Sarah Ortiz Shields (10:24):
I didn’t receive flat out nos from any candidates. I did receive flat out nos from some organizations. Some organizations say, Oh, well, we send this out and it’s a benefit to our paying members. So these answers are sort of proprietary to our members and, you know we don’t wish to share them. But then on the other hand, so some organizations said, you know, we don’t wish to share these, but then the candidates may have sent me those same answers. So we still sometimes ended up with them.
Lisa Graham (10:51):
Oh, interesting. So then the candidate would send you kind of a copy of what they had filled out or the information. And I think that’s, what’s interesting about that as well is it’s still a benefit honestly, to those 80 organizations because they still get to have the information they want. They still get to message. They still get to endorse, but then the general public has access to it in a really accessible way. Which is interesting. It’s great.

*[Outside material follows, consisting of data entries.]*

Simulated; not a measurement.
{"formula": "PdH6C4O4", "space_group": "P2_1/m", "property": "electronic permittivity and Born charges", "method": {"name": "HSE06 perturbation theory, with the ions held, on the structure from r²SCAN+rVV10", "program": "dft", "known_error": "In our tests of HSE06 on 19 crystals without moments, the electronic permittivity was typically 2% from the measured one, and at worst 35% too low, but no tested crystal was molecular or hydrogen-bonded."}, "notes": ["The indices and the reflectance, at normal incidence, hold well below the gap and above the vibrations, and the polarisability is by Clausius and Mossotti's relation. A single permittivity is a mean over directions, and the single index and the reflectance follow from the mean electronic permittivity. The principal indices are listed lowest first, and the birefringence is their spread.", "Tensors have x along a and y in the plane of a and b, and a Born tensor is that of the atom at its site's listed position, with a row for each direction of the field. An element's sites are numbered in the structure's order."], "caution": "Some of these results are doubtful; see the notes after them.", "values": {"electronic_permittivity": 2.62, "refractive_index": 1.62, "principal_refractive_indices": [1.571, 1.613, 1.667], "birefringence": 0.096, "reflectance_below_the_gap": 0.056, "electronic_polarisability_Å3_per_formula_unit": 13.6, "electronic_permittivity_tensor": [[2.58, 0, -0.05], [0, 2.78, 0], [-0.05, 0, 2.49]], "born_charges_e": [{"site": "Pd", "mean": 1.6, "tensor": [[1.81, 0.63, -0.12], [0.92, 1.3, -0.28], [-0.03, -0.22, 1.68]]}, {"site": "H1", "mean": 0.02, "tensor": [[-0.07, 0, 0], [0, 0.11, 0], [-0.03, 0, 0.02]]}, {"site": "H2", "mean": 0.03, "tensor": [[0.05, 0, 0], [0, 0.11, 0], [-0.05, 0, -0.08]]}, {"site": "H3", "mean": 0.08, "tensor": [[0.09, -0.01, 0.07], [0.03, 0.02, -0.04], [0.07, -0.03, 0.12]]}, {"site": "H4", "mean": 0.06, "tensor": [[0.1, 0.03, -0.02], [0, 0.02, 0.02], [-0.04, 0.03, 0.08]]}, {"site": "C1", "mean": 1.74, "tensor": [[0.64, 0, -0.51], [0, 3.41, 0], [-0.59, 0, 1.16]]}, {"site": "C2", "mean": -0.21, "tensor": [[-0.17, 0, 0.13], [0, -0.18, 0], [0.27, 0, -0.29]]}, {"site": "C3", "mean": 1.69, "tensor": [[1.36, 0, 0.44], [0, 3.18, 0], [0.32, 0, 0.52]]}, {"site": "C4", "mean": -0.18, "tensor": [[-0.31, 0, -0.18], [0, -0.18, 0], [-0.09, 0, -0.04]]}, {"site": "O1", "mean": -1.26, "tensor": [[-0.58, -0.24, 0.47], [-0.4, -2.0, 0.72], [0.4, 0.51, -1.2]]}, {"site": "O2", "mean": -1.22, "tensor": [[-1.27, -0.52, -0.4], [-0.75, -1.91, -0.39], [-0.33, -0.25, -0.48]]}]}, "structure": {"cell": {"a": 7.353, "b": 5.775, "c": 7.705, "beta": 97.21}, "sites": [["Pd", "2a", 0, 0, 0], ["H", "2e", 0.3534, 0.25, 0.5805], ["H", "2e", 0.543, 0.25, 0.3552], ["H", "4f", 0.1707, 0.0954, 0.46], ["H", "4f", 0.3989, 0.5965, 0.8287], ["C", "2e", 0.1132, 0.25, 0.7005], ["C", "2e", 0.2057, 0.25, 0.5377], ["C", "2e", 0.3344, 0.25, 0.1377], ["C", "2e", 0.5327, 0.25, 0.2124], ["O", "4f", 0.0814, 0.0539, 0.7634], ["O", "4f", 0.2595, 0.0538, 0.1099]], "relaxed_in": "r²SCAN+rVV10", "starting_structure": "a measured one from the Crystallography Open Database"}, "ground_state": {"method": "r²SCAN+rVV10", "program": "dft", "energy_above_hull_meV_per_atom": 184, "magnetic_order": "none"}, "notes_on_the_results": {"notes": ["Where the gap without exact exchange is narrow or closed, as it is here, HSE06's electronic permittivity can be far off.", "The structure's stability wasn't tested in HSE06. In r²SCAN+rVV10 a vibration at Γ is imaginary, at 107i cm⁻¹.", "The remaining notes are on the crystal's structure and ground state.", "Its volume ends 6% smaller than in the measured structure from which it began. The calculation leaves out thermal and zero-point expansion.", "In our tests on compounds of Rh, Ir, Pd, Pt or Au with oxygen or a halogen, so narrow a gap in r²SCAN+rVV10 was typically 45 to 65% narrower than HSE06's, which may itself be too wide."]}, "run_times": {"this_property": ["HSE06 single point (30 atoms, 24 k-points): 20 s on 16 vCPUs (AMD EPYC).", "HSE06 DFPT permittivity and Born charges with their ground state (30 atoms, 24 k-points, further k-points of its own for the field's response): 66 s on 32 vCPUs (AMD EPYC).", "Together these used 41 vCPU-minutes."]}}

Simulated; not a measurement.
{"formula": "CoMnPtO6", "space_group": "P-31c", "property": "relaxed structure and formation energy", "method": {"name": "r²SCAN+U (U = 2.3 eV on Co and 1.7 eV on Mn)", "program": "our DFT code", "known_error": "On oxides and halides with a U in our tests, it missed measured formation enthalpies by 0.03 eV per atom and volumes by 1% on average. Its competing phases and elements may have used any of our builds. Put on one zero, their energies agreed within 0.13 meV per atom in nine of ten, but about one magnetic run in fifty ended in another state."}, "notes": ["A learned potential took the relaxation's first steps, and DFT finished it. No distortion of lower symmetry was looked for, except any that an order of spins or orbitals brings, so the crystal may be unstable against one.", "The values with spin–orbit coupling rest on a further run, with no atom moved and the spins started along c. All the others leave it out. In our tests on six compounds, our DFT code and VASP differed by 0.01 eV per atom on average in the coupling's effect on the formation energy.", "The hull is built from a list of measured and predicted phases of these elements, in the same method. Most of those were relaxed by a learned potential and then loosely by DFT, which in a few left the potential's cell as it was.", "The energies of the metals with a U, and of O₂, F₂ and Cl₂, each have a shift that is fitted to measured formation enthalpies.", "The states at the Fermi level are averaged over about 0.1 eV.", "The formation energy is relative to Co's fitted energy, Mn's fitted energy, fcc Pt and O₂'s fitted energy.", "Our list of phases has no other structure of this formula, so none was compared.", "r²SCAN+U can choose the wrong magnetic order, or give one to a crystal that really has none."], "caution": "Some of these results are doubtful; see the notes after them.", "values": {"formation_energy_eV_per_atom": -1.059, "energy_above_hull_meV_per_atom": 134, "band_gap_eV": 0.0, "states_at_fermi_level_per_eV_per_atom": 0.36, "unenhanced_sommerfeld_coefficient_mJ_per_K2_per_mol_of_atoms": 0.86, "density_g_per_cm3": 7.92, "volume_Å3_per_atom": 9.43, "magnetic_order": "ferromagnetic", "kind_of_order_is_decided_in_this_method": true, "net_moment_μB_per_formula_unit": 2.0, "formation_energy_with_spin_orbit_eV_per_atom": -1.072, "band_gap_with_spin_orbit_eV": 0.0, "states_at_fermi_level_with_spin_orbit_per_eV_per_atom": 0.37, "dimensions_of_bonding": 3, "is_polar": false, "nearest_neighbours_Å": {"Co–O": 1.88, "Mn–O": 1.93, "Pt–O": 1.97}, "neighbours": {"Co": "6 O at 1.88 Å [CoO₆ octahedron]", "Mn": "6 O at 1.93 Å [MnO₆ octahedron, angles 85 to 95°]", "Pt": "6 O at 1.97 Å [PtO₆ octahedron, angles 84 to 94°]", "O": "1 Co at 1.88 Å, 1 Mn at 1.93 Å and 1 Pt at 1.97 Å"}, "shortest_distances_of_other_pairs_Å": {"Co–Pt": 2.81, "Co–Mn": 3.49, "Mn–Pt": 3.49}, "lowest_mixture_of_other_formulas": [{"formula": "MnO2", "space_group": "P4_2/mnm", "share_of_atoms": 0.333, "formation_energy_eV_per_atom": -1.836, "structure_is_from": "the Materials Project"}, {"formula": "PtO2", "space_group": "Pnnm", "share_of_atoms": 0.333, "formation_energy_eV_per_atom": -0.724, "structure_is_from": "the Materials Project"}, {"formula": "Co3O4", "space_group": "Fd-3m", "share_of_atoms": 0.259, "formation_energy_eV_per_atom": -1.309, "structure_is_from": "the Materials Project"}, {"formula": "O2", "share_of_atoms": 0.074}], "energy_above_that_mixture_meV_per_atom": 134}, "structure": {"cell": {"a": 4.864, "c": 8.283}, "sites": [["Co", "2c", "1/3", "2/3", 0.25], ["Mn", "2b", 0, 0, 0], ["Pt", "2d", "2/3", "1/3", 0.25], ["O", "12i", 0.0131, 0.344, 0.123]], "relaxed_in": "r²SCAN+U (U = 2.3 eV on Co and 1.7 eV on Mn)", "before_relaxation": {"source": "a calculated one from the Alexandria database", "space_group": "P-31c", "cell": {"a": 4.993, "c": 8.623}, "sites": [["Co", "2c", "1/3", "2/3", 0.25], ["Mn", "2b", 0, 0, 0], ["Pt", "2d", "2/3", "1/3", 0.25], ["O", "12i", 0.0148, 0.3579, 0.127]]}}, "notes_on_the_results": {"notes": ["Through its 6 O, Co shares edges with 3 Pt, and corners with 6 Mn. Through its 6 O, Mn shares corners with 6 Co and 6 Pt. Through its 6 O, Pt shares edges with 3 Co, and corners with 6 Mn.", "Occupations of the d shells' natural orbitals, out of 1 for each spin, with U = 2.3 eV on Co and 1.7 eV on Mn: Co, majority 0.98, 0.97 × 2, 0.36 × 2 and minority 0.99 × 3, 0.32 × 2; Mn, majority 0.99, 0.98 × 2, 0.51 × 2 and minority 0.29 × 2, 0.15, 0.12 × 2.", "The electrons with a U may settle in several states, and this is the lowest that a search found in this cell.", "The crystal comes out as a metal with its U, which suits insulators: a U favours moments, and an order of charges or orbitals that would open a gap can be missed."]}, "run_times": {"relaxation_and_ground_state": ["The learned potential PET-OMat, first guess at the structure, which DFT may not use (18 atoms): 9 s on 4 vCPUs (AMD EPYC).", "Our DFT code, r²SCAN+U single point, 26 runs (18 atoms): from 5 s (48 k-points, spin-polarised, light settings) to 38 s (75 k-points, spin-polarised) on 4 vCPUs (AMD EPYC), summing to 7.1 min.", "Our DFT code, r²SCAN+U single point, 18 runs (spin-polarised): from 9 s (18 atoms, 196 k-points, light settings) to 76 s (18 atoms, 144 k-points, light settings) on 16 vCPUs, summing to 8.2 min.", "Our DFT code, r²SCAN+U search for the lowest filling of the orbitals, 3 runs (18 atoms, 18 k-points, spin-polarised, light settings): 7 s to 6.9 min each on 4 vCPUs (AMD EPYC), summing to 8.8 min.", "Our DFT code, r²SCAN+U relaxation, 5 runs (spin-polarised): from 25 s (18 atoms, 320 k-points, 7 steps) to 2.7 min (36 atoms, 128 k-points, 11 steps) on 16 vCPUs (AMD EPYC), summing to 7.7 min.", "Our DFT code, r²SCAN+U single point, 2 runs (18 atoms, 196 k-points, spin-polarised, light settings): 17 to 19 s each on 16 vCPUs (AMD EPYC).", "Our DFT code, r²SCAN+U single point with band energies, 2 runs (18 atoms, 600 k-points, spin-polarised): 14 s (bands at 15 k-points) and 21 s (bands at 168 k-points) on 16 vCPUs (AMD EPYC).", "Our DFT code, r²SCAN+U single point with density of states (18 atoms, 144 k-points, 1,152-point k-mesh for the density of states, spin-polarised): 14 s on 16 vCPUs (Intel Xeon).", "Our DFT code, r²SCAN+U+SOC single point with density of states (18 atoms, 144 k-points, 1,152-point k-mesh for the density of states): 49 s on 16 vCPUs (AMD EPYC).", "Together these used 5.9 vCPU-hours."]}}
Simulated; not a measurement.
{"material": "amorphous Ta₅₆Ti₃₇Sc₇ oxide", "nominal_atomic_percent": {"O": 69.18, "Sc": 2.16, "Ta": 17.26, "Ti": 11.4}, "how_its_cells_were_made": "The learned potential PET-MAD-S 1.6 cooled 6 melts of about 103 atoms (starting temperature 4000 to 4500 K) at 87 to 98 K/ps, with its pressure corrected to DFT's, to 45% of their starting temperature, and then to 300 K in a few ps. VASP, in r²SCAN+rVV10 without spin, then relaxed each glass's atoms and volume at 0 K. Springs kept the hot anions from pairing. So fast a quench leaves more disorder than a real glass has, and the composition may really crystallise or unmix.", "cell": "Number 3 of 6. One cell's values scatter about the glass's.", "atoms_in_the_cell": {"O": 72, "Sc": 2, "Ta": 18, "Ti": 12}, "structure": {"method": "A learned potential's quench, last relaxed in r²SCAN+rVV10 by our DFT code.", "cubic_cell_side_angstrom": 10.879, "positions_angstrom": {"O": [[6.12, 2.86, 8.85], [4.25, 4.66, 4.26], [4.96, 7.24, 4.36], [5.7, 9.58, 5.55], [7.16, 7.41, 6.17], [8.0, 8.23, 3.63], [2.55, 9.76, 5.32], [4.51, 0.46, 2.66], [9.5, 6.35, 2.94], [9.73, 0.82, 2.78], [10.59, 4.13, 1.79], [10.65, 9.25, 3.45], [2.95, 6.03, 8.8], [0.66, 9.01, 7.2], [2.23, 9.74, 9.2], [7.87, 1.49, 1.24], [8.96, 6.26, 7.93], [7.19, 0.11, 3.36], [1.43, 5.07, 3.4], [9.24, 5.0, 5.09], [9.75, 7.54, 5.61], [2.13, 4.78, 0.62], [8.81, 9.2, 1.47], [8.26, 3.77, 0.39], [5.07, 1.55, 6.55], [3.26, 1.95, 4.51], [0.36, 0.4, 5.76], [1.6, 0.53, 3.59], [2.31, 3.64, 5.94], [8.97, 10.3, 5.25], [1.32, 1.79, 9.38], [3.17, 2.75, 1.95], [10.82, 10.14, 10.57], [8.75, 3.46, 3.13], [8.85, 3.3, 8.77], [4.37, 8.78, 10.52], [6.98, 5.47, 3.99], [9.92, 1.85, 10.6], [10.67, 4.53, 10.04], [0.29, 6.96, 9.11], [1.88, 7.41, 0.14], [8.65, 2.27, 5.49], [5.44, 4.58, 1.5], [3.76, 3.31, 9.9], [2.6, 0.97, 7.21], [0.78, 2.0, 1.48], [7.13, 8.06, 10.09], [6.6, 7.01, 1.71], [1.81, 7.53, 4.15], [3.92, 8.95, 7.26], [7.61, 0.5, 7.13], [5.59, 1.93, 0.5], [4.3, 3.97, 7.23], [9.07, 8.7, 8.31], [3.46, 6.5, 6.1], [5.59, 6.5, 7.68], [0.01, 2.55, 6.87], [6.05, 2.77, 4.26], [7.07, 5.48, 9.29], [0.39, 2.94, 4.12], [3.75, 6.45, 2.38], [6.86, 4.2, 6.46], [1.4, 4.2, 8.44], [9.94, 0.61, 8.28], [2.53, 0.31, 0.48], [7.72, 10.83, 9.83], [6.36, 9.03, 8.02], [9.09, 6.47, 0.19], [6.18, 10.09, 0.94], [0.88, 6.11, 6.63], [5.13, 0.17, 8.85], [2.48, 9.39, 2.08]], "Sc": [[4.1, 2.01, 8.47], [7.57, 2.11, 10.14]], "Ta": [[1.4, 1.95, 5.28], [8.41, 7.4, 1.67], [8.85, 10.07, 3.37], [9.54, 2.34, 1.68], [1.47, 5.77, 9.94], [2.47, 5.2, 7.1], [7.37, 7.24, 8.29], [10.53, 7.42, 7.34], [7.66, 3.73, 4.73], [10.76, 2.92, 8.75], [9.45, 0.86, 6.38], [1.58, 9.35, 3.74], [4.46, 3.11, 5.32], [5.11, 7.76, 6.14], [5.91, 10.74, 6.98], [2.32, 9.97, 7.21], [2.6, 9.11, 0.05], [6.05, 9.62, 10.01]], "Ti": [[2.85, 0.89, 2.3], [5.53, 5.9, 2.72], [4.45, 3.3, 0.65], [8.33, 6.84, 4.8], [10.33, 4.8, 3.58], [6.03, 4.46, 8.01], [1.56, 3.83, 1.99], [0.79, 0.89, 10.82], [9.38, 10.15, 9.4], [8.8, 4.92, 10.06], [6.22, 0.68, 1.95], [3.05, 6.24, 3.98]]}}, "density": {"method": "The volume that VASP's r²SCAN+rVV10 gave after the learned potential's quench.", "known_error": "It was 4% from the measured density (root mean square) in 45 oxide glasses and dense films.", "g_per_cm3": 6.54}, "thermal_conductivity": {"method": "Calculated by the harmonic theory of Allen and Feldman, in r²SCAN+rVV10 without spin, by our plane-wave PAW DFT code. That relaxed the cell's atoms again at its volume, to 0.003 eV/Å, and found its force constants by perturbation theory, at 500 eV and Γ. They were interpolated to 4×4×4 wavevectors, with the long-ranged forces of the Born charges. A mode's diffusivity sums its couplings to the others by the heat flux, and we gave that sum's delta function a Gaussian's standard deviation of 1.1 meV, which is four spacings of the lower half of the modes. The modes have Bose–Einstein statistics, and the structure is frozen at every temperature. Anharmonicity, the long free paths of sound waves, any electrons' heat and a film's interfaces are left out.", "known_error": "It usually reads low, and it failed its check on films. For about 55 bulk oxide glasses at room temperature, it gave a median 0.8 of the measured value, and 0.65 to 1.1 for eight in ten. About a quarter of those were measured as diffusivities, which we multiplied by our own heat capacities. For 19 oxide and nitride films the median was 0.8 too, but that range was 0.5 to 1.6, and it predicted the changes between one laboratory's films no better than assuming none. In–Zn and In–Ga–Zn oxides read 0.45 to 0.75, and no oxide of Hf or Zr could be checked. Other temperatures are nearly unchecked, and the cold values can be much lower still, as Si₃N₄'s was at 100 K.", "at_300_k_w_per_m_k": 0.804, "along_x_y_and_z_at_300_k_w_per_m_k": [0.867, 0.782, 0.763], "by_temperature_w_per_m_k": {"100 K": 0.385, "150 K": 0.542, "200 K": 0.657, "250 K": 0.742, "300 K": 0.804, "400 K": 0.885, "500 K": 0.931, "600 K": 0.96}}, "dielectric_response": {"method": "Perturbation theory in r²SCAN+rVV10 by our DFT code, on a shifted 2×2×2 mesh, with the ions' part from the harmonic modes at Γ. One soft mode can dominate that part in a cell.", "known_error": "These weren't themselves checked against measurements. In 356 oxide cells both constants were a median 2% above those of a method in VASP, whose static constant erred by about 25% against measured oxides. That one was 1.6 to 1.8 times too high for five of nine films with much La or Zr, and only 0.4 to 0.6 of the four highest measured constants, those of Nb₂O₅, SrTa₂O₆, LaLuO₃ and a bismuth borate.", "electronic_dielectric_constant": 4.87, "static_dielectric_constant": 23.4, "mean_born_charges_e": {"O": -2.57, "Sc": 4.07, "Ta": 6.46, "Ti": 5.04}}, "run_times": ["r²SCAN+rVV10 relaxation, perturbation theory with a field and Allen–Feldman sums in our DFT code (104 atoms): 585 s on 16 vCPUs (AMD EPYC)."]}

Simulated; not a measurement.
{"material": "amorphous Al₂O₃", "nominal_atomic_percent": {"Al": 40.0, "O": 60.0}, "how_its_cells_were_made": "The learned potential PET-MAD-S 1.6 cooled 6 melts of about 100 atoms (starting temperature 3200 to 3400 K) at 70 to 75 K/ps, with its pressure corrected to DFT's, to 45% of their starting temperature, and then to 300 K in a few ps. VASP, in r²SCAN+rVV10 without spin, then relaxed each glass's atoms and volume at 0 K. Springs kept the hot anions from pairing. So fast a quench leaves more disorder than a real glass has, and the composition may really crystallise or unmix.", "cell": "Number 2 of 6. One cell's values scatter about the glass's.", "atoms_in_the_cell": {"Al": 40, "O": 60}, "structure": {"method": "A learned potential's quench, last relaxed in r²SCAN+rVV10 by our DFT code.", "cubic_cell_side_angstrom": 10.342, "positions_angstrom": {"Al": [[6.43, 0.81, 2.11], [4.45, 5.05, 3.71], [6.58, 9.25, 9.67], [8.54, 8.82, 1.64], [3.54, 6.69, 7.3], [1.75, 8.61, 1.39], [6.75, 0.63, 5.37], [3.42, 0.46, 5.59], [9.01, 1.03, 3.36], [9.03, 2.83, 6.07], [5.8, 6.28, 9.36], [7.05, 3.73, 7.95], [9.52, 3.43, 1.55], [1.17, 8.93, 6.75], [8.41, 8.82, 6.74], [10.3, 8.53, 4.19], [1.27, 4.59, 6.57], [4.66, 1.51, 8.68], [8.91, 6.02, 5.74], [3.31, 0.69, 2.64], [5.58, 8.23, 5.41], [6.17, 5.39, 6.2], [1.63, 1.78, 7.19], [1.23, 2.49, 4.26], [2.29, 6.67, 4.65], [7.8, 0.99, 8.37], [6.96, 6.62, 3.32], [4.31, 8.67, 3.3], [0.05, 9.79, 9.65], [2.47, 1.15, 10.17], [3.52, 8.65, 9.32], [3.72, 4.42, 9.76], [9.97, 2.29, 9.02], [8.58, 5.94, 0.69], [4.7, 2.8, 6.22], [6.23, 4.01, 1.42], [2.35, 3.5, 1.87], [0.21, 6.15, 3.02], [9.07, 7.52, 8.95], [0.83, 4.88, 9.82]], "O": [[7.54, 3.9, 6.23], [7.11, 9.74, 1.04], [0.82, 3.09, 2.66], [1.46, 5.39, 3.88], [2.78, 9.3, 2.63], [7.89, 4.33, 0.99], [5.08, 6.89, 6.4], [1.85, 3.09, 5.82], [7.24, 6.2, 5.04], [8.75, 7.1, 7.13], [6.01, 5.2, 2.85], [0.2, 8.7, 8.25], [9.38, 9.64, 3.03], [8.83, 1.89, 1.91], [3.53, 1.68, 7.09], [9.76, 9.28, 5.75], [4.17, 9.24, 5.07], [4.93, 10.33, 2.63], [5.96, 8.03, 3.66], [3.68, 2.66, 9.6], [9.25, 0.71, 9.36], [8.15, 2.75, 8.78], [1.31, 1.46, 8.92], [5.32, 4.9, 0.17], [4.05, 5.79, 8.67], [1.32, 10.09, 0.47], [2.83, 8.25, 7.69], [6.53, 5.38, 7.96], [7.88, 1.26, 6.57], [5.15, 1.34, 5.33], [3.62, 3.81, 2.95], [0.01, 3.38, 10.32], [7.89, 9.14, 8.41], [2.44, 5.89, 6.23], [4.89, 4.38, 5.41], [0.69, 7.77, 2.53], [7.49, 6.88, 9.87], [5.57, 2.83, 7.75], [5.92, 2.34, 1.56], [2.71, 7.79, 0.23], [9.92, 5.22, 1.77], [3.81, 6.78, 3.76], [9.94, 4.63, 5.98], [9.47, 8.55, 0.19], [9.83, 2.0, 4.63], [7.3, 0.8, 3.73], [6.18, 0.56, 8.96], [10.23, 2.37, 7.27], [2.59, 1.25, 4.15], [8.07, 7.13, 2.07], [9.87, 6.07, 9.68], [1.8, 0.18, 6.4], [2.31, 4.65, 0.51], [1.49, 8.14, 5.13], [9.54, 6.88, 4.33], [3.7, 0.08, 9.43], [2.72, 1.77, 1.44], [6.87, 9.26, 5.92], [1.52, 4.5, 8.28], [5.26, 8.09, 9.38]]}}, "density": {"method": "The volume that VASP's r²SCAN+rVV10 gave after the learned potential's quench.", "known_error": "It was 4% from the measured density (root mean square) in 45 oxide glasses and dense films.", "g_per_cm3": 3.06}, "thermal_conductivity": {"method": "Calculated by the harmonic theory of Allen and Feldman, in r²SCAN+rVV10 without spin, by our plane-wave PAW DFT code. That relaxed the cell's atoms again at its volume, to 0.003 eV/Å, and found its force constants by perturbation theory, at 500 eV and Γ. They were interpolated to 4×4×4 wavevectors, with the long-ranged forces of the Born charges. A mode's diffusivity sums its couplings to the others by the heat flux, and we gave that sum's delta function a Gaussian's standard deviation of 1.5 meV, which is four spacings of the lower half of the modes. The modes have Bose–Einstein statistics, and the structure is frozen at every temperature. Anharmonicity, the long free paths of sound waves, any electrons' heat and a film's interfaces are left out.", "known_error": "It usually reads low, and it failed its check on films. For about 55 bulk oxide glasses at room temperature, it gave a median 0.8 of the measured value, and 0.65 to 1.1 for eight in ten. About a quarter of those were measured as diffusivities, which we multiplied by our own heat capacities. For 19 oxide and nitride films the median was 0.8 too, but that range was 0.5 to 1.6, and it predicted the changes between one laboratory's films no better than assuming none. In–Zn and In–Ga–Zn oxides read 0.45 to 0.75, and no oxide of Hf or Zr could be checked. Other temperatures are nearly unchecked, and the cold values can be much lower still, as Si₃N₄'s was at 100 K.", "at_300_k_w_per_m_k": 1.52, "along_x_y_and_z_at_300_k_w_per_m_k": [1.53, 1.54, 1.49], "by_temperature_w_per_m_k": {"100 K": 0.595, "150 K": 0.934, "200 K": 1.19, "250 K": 1.38, "300 K": 1.52, "400 K": 1.7, "500 K": 1.81, "600 K": 1.87}}, "dielectric_response": {"method": "Perturbation theory in r²SCAN+rVV10 by our DFT code, on a shifted 2×2×2 mesh, with the ions' part from the harmonic modes at Γ. One soft mode can dominate that part in a cell.", "known_error": "These weren't themselves checked against measurements. In 356 oxide cells both constants were a median 2% above those of a method in VASP, whose static constant erred by about 25% against measured oxides. That one was 1.6 to 1.8 times too high for five of nine films with much La or Zr, and only 0.4 to 0.6 of the four highest measured constants, those of Nb₂O₅, SrTa₂O₆, LaLuO₃ and a bismuth borate.", "electronic_dielectric_constant": 2.77, "static_dielectric_constant": 9.07, "mean_born_charges_e": {"Al": 2.73, "O": -1.82}}, "run_times": ["r²SCAN+rVV10 relaxation, perturbation theory with a field and Allen–Feldman sums in our DFT code (100 atoms): 297 s on 16 vCPUs (AMD EPYC)."]}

Sarah Ortiz Shields (11:12):
Yeah. And we didn’t include any endorsements. They’re just the exact answers that the candidates had written when they replied to the organizations. But they’re really fun. I read almost all of them because I entered them all on the site. And they’re really, you know, they’re fun. And it helped me learn a lot about all of the candidates running.
Dan Graham (11:31):
What’s the weirdest fact about one of the candidates that you learned?
Sarah Ortiz Shields (11:34):
Oh, I don’t know.
Dan Graham (11:39):
Who’s the weirdest candidate?
Sarah Ortiz Shields (11:41):
I’m not going to answer.
Lisa Graham (11:45):
You may look for yourself at informed.vote.
Sarah Ortiz Shields (11:54):
So we have updated the site to remove the candidates that are not in the December 11th runoff.
Lisa Graham (11:59):
So going forward, will this be for every city-wide election? Is it, and is it just city-wide candidates right now?
Sarah Ortiz Shields (12:05):
It was Travis County only. So anything that you saw in your Travis County ballot, we included. So that was judges, justice of the peace, city council and mayor, senate, sort of everything that was on the, your local ballot.
Lisa Graham (12:23):
Got it. And so, and by Senate, so state senators, state legislators. And is there a plan to expand this to other counties or are we still focusing on Austin right now in the Travis County area?
Sarah Ortiz Shields (12:33):
Yeah, I mean, for 2020, we are focusing really on updating the interface so that organizations and candidates can go in and enter and respond to their own questions. Right now I had to reach out to all of the organizations and then enter them manually into the site. But as the site grows and we get more answers and more organizations, it just isn’t going to be feasible. So in the version two, ideally candidates would go in and have a logged in state where they are able to answer all of these questions on their own. And then maybe just an admin is able to push them live after reviewing them.
Lisa Graham (13:08):
Got it. So just make it more accessible both to the candidate and the organizations that want to get the information.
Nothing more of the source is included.